Wednesday, March 28, 2012

Observing Leftovers...

A couple posts ago I talked about how the seeing improved from one night to the next.  It made sense to only post the common images between the nights, so a fuzzy Saturn was compared to a much nicer one from Friday.  But in the hours before we turned to Saturn, a couple friends shared imaging time with us, so am presenting a few more frames from that evening.

After doing a little visual observing of some of the showpieces in the sky, we attached DSLRs (in this case a Canon XSi) to the Takahashi 106 that rides piggyback on the 20" telescope we were using.  This first image is of the beautiful galaxy pair Messier 81 and 82.  At about 12 million light years distance from us, it is not considered part of the "local group" that includes the Milky Way (us) and the Andromeda Galaxy, but are just about the nearest galaxies just outside our neighborhood.  The trio consists of M82 on top, M81 at bottom right and NGC3077 at lower left.  Also, just barely seen to the left of M81 is a small dwarf companion galaxy Holmberg IX.  Realize that this is a stack of 4 exposures of 3 minutes each - a minuscule amount of time for such a nice result.  Our friend George Hatfield did the image collection and stacking of this object.

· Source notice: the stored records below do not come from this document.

Values estimated by a neural network for materials that may not exist (not calculations)

When Al3TaZrY2 (space group P6mm, #183) is calculated with ML-r2SCAN, quasi-harmonic to first order, the mean linear thermal expansion coefficient at room temperature from r2SCAN is 9 ×10⁻⁶ K⁻¹. When GeSn7O16 (space group Immm) is calculated with ML-r2SCAN, the direction-averaged coefficient of linear thermal expansion (CLTE) at room temperature is 4 ×10⁻⁶ K⁻¹. When LiZr4N5 (space group I4/m) is calculated with ML-r2SCAN, quasi-harmonic to first order, the mean linear thermal expansion coefficient at room temperature from r2SCAN is 8 ×10⁻⁶ K⁻¹. When Rh2Y2Sb (space group Immm, #71) is calculated with ML-r2SCAN, quasi-harmonic to first order, the mean linear thermal expansion coefficient at room temperature from r2SCAN is 11 ×10⁻⁶ K⁻¹. When TiCe3O8 (space group P63/m, #176) is calculated with ML-r2SCAN, the direction-averaged coefficient of linear thermal expansion (CLTE) at room temperature is 10 ×10⁻⁶ K⁻¹. When Ga4Y4GeSb2As5 (space group P4/n, #85) is calculated with ML-r2SCAN+rVV10, the direction-averaged coefficient of linear thermal expansion (CLTE) at room temperature is 12 ×10⁻⁶ K⁻¹. When Al3TlAs4 (space group P-43m, #215) is calculated with ML-r2SCAN, the direction-averaged coefficient of linear thermal expansion (CLTE) at room temperature is 5 ×10⁻⁶ K⁻¹. When W3Ta2Zr6HfO28 (space group P-3m1, #164) is calculated with ML-r2SCAN, the direction-averaged coefficient of linear thermal expansion (CLTE) at room temperature is 4 ×10⁻⁶ K⁻¹. We ran ML-r2SCAN on In4Ba3O9 (space group R-3, #148) and found that its direction-averaged coefficient of linear thermal expansion (CLTE) at room temperature is 11 ×10⁻⁶ K⁻¹. We ran ML-r2SCAN on PbGa3Ta2IO14 (space group P-1, #2) and found that its direction-averaged coefficient of linear thermal expansion (CLTE) at room temperature is 6 ×10⁻⁶ K⁻¹. We ran ML-r2SCAN, quasi-harmonic to first order on Ga2Nb2ZrHf3 (space group Pmmm, #47) and found that its mean linear thermal expansion coefficient at room temperature from r2SCAN is 8 ×10⁻⁶ K⁻¹. We ran ML-r2SCAN on olivine-type calcium thiosilicate and found that its direction-averaged coefficient of linear thermal expansion (CLTE) at room temperature is 9 ×10⁻⁶ K⁻¹.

Values estimated by a neural network for materials that may not exist (not calculations).

compound; symmetry; method; interband ε2 (0.75 eV)
Ba2Pd4InAs3; #115; ML-DFT-r2SCAN; 34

Approximate values from a learned model for real and hypothetical materials.

We ran ML-r2SCAN+rVV10 on amorphous 51GeO₂–49ZrO₂ (mol%) (remark: a learned potential made the glass) and found that its Young's modulus is 94 GPa. We ran ML-r2SCAN+rVV10 on amorphous 65.6SiO₂–17.7TiO₂–12.5CaO–4.2B₂O₃ (mol%) (remark: a learned potential made the glass) and found that its Young's modulus is 62 GPa. We ran ML-r2SCAN+rVV10 on a-In₃₄Ga₉Se₅₇ (remark: a learned potential made the glass) and found that its Young's modulus is 37 GPa. When Cu₄₁Zr₂₄W₃₅ metallic glass is calculated with ML-r2SCAN (remark: a learned potential made the glass; the modulus is about 15% above a fully relaxed glass's), the Young's modulus is 116 GPa. When a-Ge₁₃Se₅₄Te₃₃ is calculated with ML-r2SCAN+rVV10 (remark: a learned potential made the glass), the Young's modulus is 16 GPa. We ran ML-r2SCAN+rVV10 on amorphous 70.9Al₂O₃–29.1WO₃ (mol%) (remark: a learned potential made the glass) and found that its Young's modulus is 122 GPa. When a-C₈₄H₁₆ (ρ = 1.914 g/cm³) is calculated with ML-r2SCAN+rVV10 (remark: a learned potential made the glass), the Young's modulus is 178 GPa. When amorphous Pb37In26Ge21S16 oxide is calculated with ML-r2SCAN+rVV10 (remark: a learned potential made the glass), the Young's modulus is 43 GPa. When a-Ge₁₅As₆Te₇₉ is calculated with ML-r2SCAN+rVV10 (remark: a learned potential made the glass), the Young's modulus is 19 GPa. When amorphous Zn61Sn16In15Ge8 oxide is calculated with ML-r2SCAN+rVV10 (remark: a learned potential made the glass), the Young's modulus is 102 GPa. When Co₇₆Nb₂₄ metallic glass is calculated with ML-r2SCAN (remark: a learned potential made the glass; the modulus is about 15% above a fully relaxed glass's), the Young's modulus is 157 GPa. When amorphous 65.1SnO₂–14.3K₂O–20.6MgO (mol%) is calculated with ML-r2SCAN+rVV10 (remark: a learned potential made the glass), the Young's modulus is 83 GPa.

crystal; theory; remark; work of separation [J/m2]
orthorhombic PdGe(011) grown on cubic NaBr(100); ML-r²SCAN+rVV10; this method failed a lab check; 0.3
tetragonal In(110) grown on tetragonal SnO(001); ML-r²SCAN+rVV10; this method failed a lab check; 0.4
tetragonal GeO2(110) grown on orthorhombic Sc2Te3(001); ML-r²SCAN+rVV10; this method failed a lab check; 0.8
trigonal GaAsO4(01-12) grown on monoclinic Ta2O5(110); ML-r²SCAN+rVV10; this method failed a lab check; 1.2
tetragonal Zr9S2(110) grown on rhombohedral CsICl2(11-20); ML-r²SCAN+rVV10; this method failed a lab check; 2.8
hexagonal MoSe2(0001) grown on rhombohedral RbTmS2(0001), lattice match 2; ML-r²SCAN+rVV10; this method failed a lab check; 0.3
rhombohedral Sb(0001) grown on tetragonal BaSe3(001), lattice match 2; ML-r²SCAN+rVV10; this method failed a lab check; 0.3
monoclinic Ta2Se3(10-1) grown on cubic Si(111); ML-r²SCAN+rVV10; this method failed a lab check; 1.1
C2/c ZnSiO3(100) on P-3m1 Ge2As2Te5(0001); ML-r²SCAN+rVV10; this method failed a lab check; 0.6
Cmcm NiB(111) on F-43m GaAs(110); ML-r²SCAN+rVV10; this method failed a lab check; 1.4
tetragonal TaRu(101) grown on cubic NdZn(110); ML-r²SCAN+rVV10; this method failed a lab check; 3.2
orthorhombic SrSn(010) grown on monoclinic PrNbO4(010); ML-r²SCAN+rVV10; this method failed a lab check; 0.7
trigonal CaI2(0001) grown on cubic TiPtSn(110); ML-r²SCAN+rVV10; this method failed a lab check; 0.3
orthorhombic Ag3Sn(001) grown on cubic TmAu(110); ML-r²SCAN+rVV10; this method failed a lab check; 2.1
R32 Ga7Te10(01-12) on P63/mmc V2AlC(0001); ML-r²SCAN+rVV10; this method failed a lab check; 2.7
cubic Ag(111) grown on trigonal CuScS2(11-20); ML-r²SCAN+rVV10; this method failed a lab check; 1.0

A fitted model's guesses for known or invented materials:

| Formula | Space group | System | Method | Energy cost of swapping two nearby atoms [eV] |
|---|---|---|---|---|
| Aurivillius-phase barium bismuth tantalate | I4/mmm, No. 139 | interchange of one Bi atom and one Ba atom, charge: 0 | ML-r2SCAN | 0.6 |
| orthorhombic MnFe₆ | Cmcm, No. 63 | interchange of one Fe atom and one Mn atom, charge: 0 | ML-r2SCAN | -0.1 |
| cubic Lu₃GaO₆ | Ia3̄, No. 206 | interchange of one Ga atom and one Lu atom, charge: 0 | ML-r2SCAN+U | 0.9 |
| cubic Ba₂Tb₂Cu₂Ti₂O₁₁ | Pn3̄, No. 201 | interchange of one Ba atom and one Cu atom, charge: 0 | ML-r2SCAN | 3.8 |
| hexagonal Nb₂SnN | P6₃/mmc, No. 194 | interchange of one Nb atom and one Sn atom, charge: 0 | ML-r2SCAN | 3.4 |
| Zr2Cu3 | P4/nmm | Cu and Zr on each other's sites, charge: 0 | ML-r2SCAN | 2.1 |
| cubic TiV₃ | Pm3̄m, No. 221 | interchange of one V atom and one Ti atom, charge: 0 | ML-r2SCAN | 0.0 |
| TaNbN2 | Pmmn | Nb and Ta on each other's sites, charge: 0 | ML-r2SCAN | 0.3 |
| tetragonal YCuOS | P4/nmm, No. 129 | interchange of one Cu atom and one Y atom, charge: 0 | ML-r2SCAN | 5.3 |
| orthorhombic In₃Fe₂Si₄Au₃ | Pbcn, No. 60 | interchange of one In atom and one Si atom, charge: 0 | ML-r2SCAN | 0.4 |
| monoclinic Y₂Pb₂O₇ | C2/m, No. 12 | interchange of one Pb atom and one Y atom, charge: 0 | ML-r2SCAN | 1.1 |
| orthorhombic CaGaB₃O₇ | Cmme, No. 67 | interchange of one Ga atom and one B atom, charge: 0 | ML-r2SCAN | 2.3 |
| tetragonal NdMg₂Cu₉ | P4/mmm, No. 123 | interchange of one Mg atom and one Nd atom, charge: 0 | ML-r2SCAN | -0.2 |
| cubic ordered Hf₀.₂₅Ti₀.₇₅N | Pm3̄m, No. 221 | interchange of one Ti atom and one Hf atom, charge: 0 | ML-r2SCAN | -0.3 |
| orthorhombic Sr₂FeAlO₅ | Ima2, No. 46 | interchange of one Sr atom and one Al atom, charge: 0 | ML-r2SCAN | 3.6 |
| monoclinic BaBi₂Se₄ | C2/m, No. 12 | interchange of one Ba atom and one Bi atom, charge: 0 | ML-r2SCAN+rVV10 | 1.0 |
| trigonal In₄SnSe₄ | P3m1, No. 156 | interchange of one Sn atom and one In atom, charge: 0 | ML-r2SCAN | 0.4 |
| orthorhombic perovskite strontium zirconate | Pnma, No. 62 | interchange of one Sr atom and one Zr atom, charge: 0 | ML-r2SCAN | 3.7 |
| tetragonal CaMg₂Si₂ | I4/mmm, No. 139 | interchange of one Mg atom and one Si atom, charge: 0 | ML-r2SCAN | 1.9 |
| tetragonal Ba₄TaCu₂Te₁₀Pb | I4₁/amd, No. 141 | interchange of one Ta atom and one Cu atom, charge: 0 | ML-r2SCAN+rVV10 | 2.1 |
| Ba2CBi | I-42d | Ba and C on each other's sites, charge: 0 | ML-r2SCAN | 4.9 |
| cubic TiPt₆Al | Fm3̄m, No. 225 | interchange of one Pt atom and one Ti atom, charge: 0 | ML-r2SCAN | 1.5 |
| cubic LiHfIrSi | F4̄3m, No. 216 | interchange of one Ir atom and one Li atom, charge: 0 | ML-r2SCAN | 2.8 |
| K2CdSi | Cmcm | K and Si on each other's sites, charge: 0 | ML-r2SCAN | 2.1 |
| rhombohedral Ra₄Pt₂Se | R3̄m, No. 166 | interchange of one Ra atom and one Se atom, charge: 0 | ML-r2SCAN+rVV10 | 4.9 |
| orthorhombic YSc₂Ni₃Sn₃ | Pnma, No. 62 | interchange of one Ni atom and one Sn atom, charge: 0 | ML-r2SCAN | 2.0 |
| tetragonal Ag₂HgSnS₄ | I4̄2m, No. 121 | interchange of one Ag atom and one Hg atom, charge: 0 | ML-r2SCAN | 0.1 |
| Cd2MnGaO5 | Ima2 | Ga and Mn on each other's sites, charge: 0 | ML-r2SCAN+U | 0.5 |
| monoclinic Ca₃Ge₂O₇ | P2₁/c, No. 14 | interchange of one Ca atom and one Ge atom, charge: 0 | ML-r2SCAN | 3.6 |
| rhombohedral Mg₃SnO₆ | R3̄, No. 148 | interchange of one Sn atom and one Mg atom, charge: 0 | ML-r2SCAN | 1.0 |
| orthorhombic AgCaVO₄ | Pnma, No. 62 | interchange of one Ag atom and one Ca atom, charge: 0 | ML-r2SCAN | 0.9 |
| cubic SiBi₄Se₈ | F4̄3m, No. 216 | interchange of one Bi atom and one Si atom, charge: 0 | ML-r2SCAN+rVV10 | 1.2 |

Estimates from a network trained on simulations for materials that may not exist (not first-principles results):

1. Pd5Ti5Ra2O22 [Pm-3m]: ML-r²SCAN electron polaron binding 85 meV
2. TiSi3C4 [R3m]: ML-r²SCAN + spin-orbit coupling valence spin splitting coefficient α 0.0193 eV Å
3. Ti6MnPd2 [P-62m]: ML-r²SCAN log moment slope with log volume 6.07
4. In5Ga2N7 [P31], at 300 K: ML-r²SCAN median lifetime (heat carriers) 93 ps
5. Gd4Ba2O7 [I4/mmm]: ML-r²SCAN size of the spin polarisation at Fermi level 2.4 %
6. MnZrO3 [R-3]: ML-PBEsol+U ionic permittivity 15.4
7. Bi2Zn2Ba3Sb2 [C2/m]: ML-r²SCAN+rVV10 mean sound speed 1.98 km/s
8. CuAu(101) on TaSi2(10−11) (C40 structure): ML-r²SCAN+rVV10 (remark: this method failed a lab check) work of adhesion (at most twice the metal's surface energy) 2.81 J/m²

Machine-learning estimates for possibly hypothetical materials (not simulated directly).

Within ML-r2SCAN+rVV10, the Pd(001)–NiGe(011) interface (remark: this method failed a lab check) is found to have a work of adhesion (capped at twice the metal surface energy) of 3.3 J m-2.
RhSn2 on Si(001), with segregated N was studied in ML-r2SCAN with HSE06 band edges (remark: this method failed a lab check), where its hole injection barrier equals 0.5 eV.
ML-r2SCAN gives KCa3InS3 (Pban) a modulus of rigidity of 22 GPa. ML-r2SCAN gives Sc4ZrRu5 (P4/mmm) a modulus of rigidity of 68 GPa.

Task: estimate the ML-DFT-r2SCAN result for Ta7Y8PtC16 (132) (P-1).
Answer: work function Φ 3.6 eV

| formula | symmetry | system | method | remark | result |
|---|---|---|---|---|---|
| PrGd2Al3O9 | P-1 | - | ML-DFT-r2SCAN | - | electronic permittivity 4.10 |
| TlCd2AuS4 | I4/m | - | ML-DFT-r2SCAN | - | static dielectric constant 22.0 |
| monolayer PdSe2 on Y(10-10) | - | - | ML-r2SCAN+rVV10 | - | unrelaxed work of separation 6.04 J/m² |
| Sr2Mg2SnMo12S18 | P-1 | - | ML-r2SCAN+rVV10 | - | mean electron effective mass 3.2 m_e |
| amorphous Ge54Al31Ga15 oxide | - | - | ML-r2SCAN+rVV10 | a learned potential made the glass | formation energy -2.16 eV/atom |
| NaLa₂TlO₄ | P2₁ | - | ML-DFT-r2SCAN | - | electronic permittivity by r2SCAN 4.62 |
| NdGa₂ (0001) (P6/mmm)/BaSiF₆ (112̄0) (R3̄m) stack | - | - | ML-r2SCAN+rVV10 with HSE06 band edges | this method failed a lab check; 4f levels left out | electron barrier 2.40 eV |
| silver cobalt oxide (AgCoO₂) | R3̄m | cobalt self-interstitial | an ML model of the study of a defect (r2SCAN, against HSE06's band edges) | further charges may be stable | defect's formation energy in mid-gap, under the growth that favours it 4.71 eV |
| Tm₂Ni₂In | Cmmm | - | ML-DFT-r2SCAN | - | phonon-limited resistivity at 300 K 16.6 μΩ cm |
| In0.25Al0.75N/In0.125Al0.375Ga0.5N on Cd0.25Zn0.75O(0001) | - | - | ML-HSE06 with spin–orbit coupling | this method failed a lab check | hole barrier from the first layer into the second -0.13 eV |
| osmium trioxide (OsO₃) | Fd3̄m | (3 3 1) facet | ML-DFT-r2SCAN | - | work function 6.62 eV |
| glassy ZrO₂-SiO₂-La₂O₃ (molar ratio 55.7:35:9.3) | - | - | ML-r2SCAN+rVV10 | a learned potential made the glass | Young's modulus 100 GPa |
| glassy Ta₂O₅-HfO₂-Y₂O₃-BaO (molar ratio 54.5:22.8:8.1:14.6) | - | - | ML-r2SCAN+rVV10 | a learned potential made the glass | density 7.55 g/cm³ |
| GaAs0.9375Sb0.0625/In0.5Ga0.5As on GaSb(001) | - | - | ML-HSE06 with spin–orbit coupling | this method failed a lab check | hole barrier from the first layer into the second 0.21 eV |
| Ba₃Si₂Se₂ | P2₁/m | absolute temperature 300 K | ML-r2SCAN+rVV10 | - | isotopically pure lattice thermal conductivity 1.35 W/(m K) |
| U₂Cu₂SnIr₃ | P4/mbm | - | ML-DFT-r2SCAN | - | estimated band gap 0.00 eV |
| Si₃TeS₅ (213̄0) | P3m1 | - | ML-DFT-r2SCAN | - | adsorption energy of H by r2SCAN -0.13 eV |
| SrAg2TeS | P3m1 | - | ML-r2SCAN+rVV10 | - | hole mass 0.62 m_e |
| Rh₄Ni₄Ge | I4/mmm | - | ML-DFT-r2SCAN | - | bulk modulus 225 GPa |
| ordered GaP₀.₁₂₅As₀.₈₇₅ | F4̄3m | pair of As_P and P_As antisite defects, charge: 0 | ML-DFT-r2SCAN | - | energy to exchange two nearby atoms -0.10 eV |
| a-Ti₀.₉Zr₀.₁O₂/MoTe₂ monolayer | - | - | ML-r2SCAN with hybrid band edges | a learned potential made the glass; this method failed a lab check | electron barrier -0.08 eV |
| fcc silver | - | dilute-limit Rh incorporation | ML-DFT-r2SCAN | - | heat of solution from its element 0.75 eV |
| BiAlS3 | P21/m | Bi vacancy, in the growth that favours it most | ML-r2SCAN+rVV10 with HSE06 band edges | further charges may be stable | formation energy with Fermi level in mid gap 1.05 eV |
| MgRu₂Ge | Cmcm | - | ML-DFT-r2SCAN | - | bulk modulus 166 GPa |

Ni1 P1 Ru1 (#62)
functional: ML-DFT (r2SCAN)
rms Fermi velocity: 3.07 ×10⁵ m/s

Al1 Ir4 Ta3 (#123)
functional: ML-DFT (r2SCAN)
rms Fermi velocity: 6.54 ×10⁵ m/s

Sr6Ag5Al (Cmmm)
functional: ML-DFT (r2SCAN)
rms Fermi velocity: 4.53 ×10⁵ m/s

YRhMg2 (Cmcm)
functional: ML-DFT (r2SCAN)
rms Fermi velocity: 4.75 ×10⁵ m/s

{"formula": "MoVIr₂", "sg": "Pmm2", "xc": "ML-r²SCAN", "longitudinal wave velocity [km s⁻¹]": 5.66}
{"formula": "Zr7N8", "sg": "R-3m", "xc": "ML-r²SCAN", "TD [K]": 653}
{"formula": "NaEu(BH4)3", "sg": "I-4", "xc": "ML-r²SCAN", "estimated Eg (direct) [eV]": 1.11}
{"formula": "SrMgPd₂", "sg": "P6₃/mmc", "xc": "ML-r²SCAN", "interband ε2 at 3 eV": 6.98}
{"formula": "TiCrRe2", "sg": "Fm-3m", "xc": "ML-r²SCAN", "RMS Fermi velocity [×10⁵ m/s]": 4.22}
{"formula": "Ti4FeAl2", "sg": "Cmcm", "xc": "ML-r²SCAN", "C11 [GPa]": 209}
{"formula": "SrCaRhGa", "sg": "R3m", "xc": "ML-r2SCAN+rVV10", "energy of the lowest plasmon mode [eV]": 7.6}
{"formula": "WNi6Pd", "sg": "P4/mmm", "xc": "ML-r²SCAN", "TD [K]": 434}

Located only a few degrees away from the above galaxy trio, the comet 2009P1 Garradd has continued to put on a good show.  Discovered nearly 2.5 years ago, it has remained just below naked-eye visibility since last fall.  Even now it is about as close as it will get to the earth (1.25 times the earth-sun distance) and is visible in binoculars in a dark sky.  With a modest exposure - here 5 stacked 3 minute exposures, show the comet's motion in the 15 minutes (I stacked the comet image, so the stars are trailed), as well as the comet's 2 tails.  While most comets are lucky to have one tail, this one has a bluish ion tail that is pushed straight back by the solar wind.  The yellowish tail is if larger particles that trail behind the comet as it moves in its orbit.  When the earth is close to the comet's orbital plane, both tails can be seen, often pointing in different directions!

Finally, the big news in the previous week (16 March discovery) was a bright supernova in the galaxy Messier 95.  Located about 35 million light years away the supernova is shining with a brightness that is a large percentage of the entire galaxy!  There is no way that an amateur sized telescope can spot a single star at that distance, yet this supernova can be easily seen in an 8" telescope.  With the 106mm Takahashi (530mm focal length), you get not only Messier 95, but also its neighbor M96 and another galaxy cluster in the upper left of the field.  This is 12 minutes of total exposure with 4 frames.  Now near maximum brightness, in the next few weeks the supernova will start to fade, and it will become invisible to us inside of 4 or 5 months with this telescope, at least.

Those were our observing highlights from last Friday.  Thanks to the Nightly Observing Program/NOAO/NSF for access to the 20" telescope.  It is a spectacular venue and I'll try to schedule these after-hours sessions in the future as my and its schedule permits.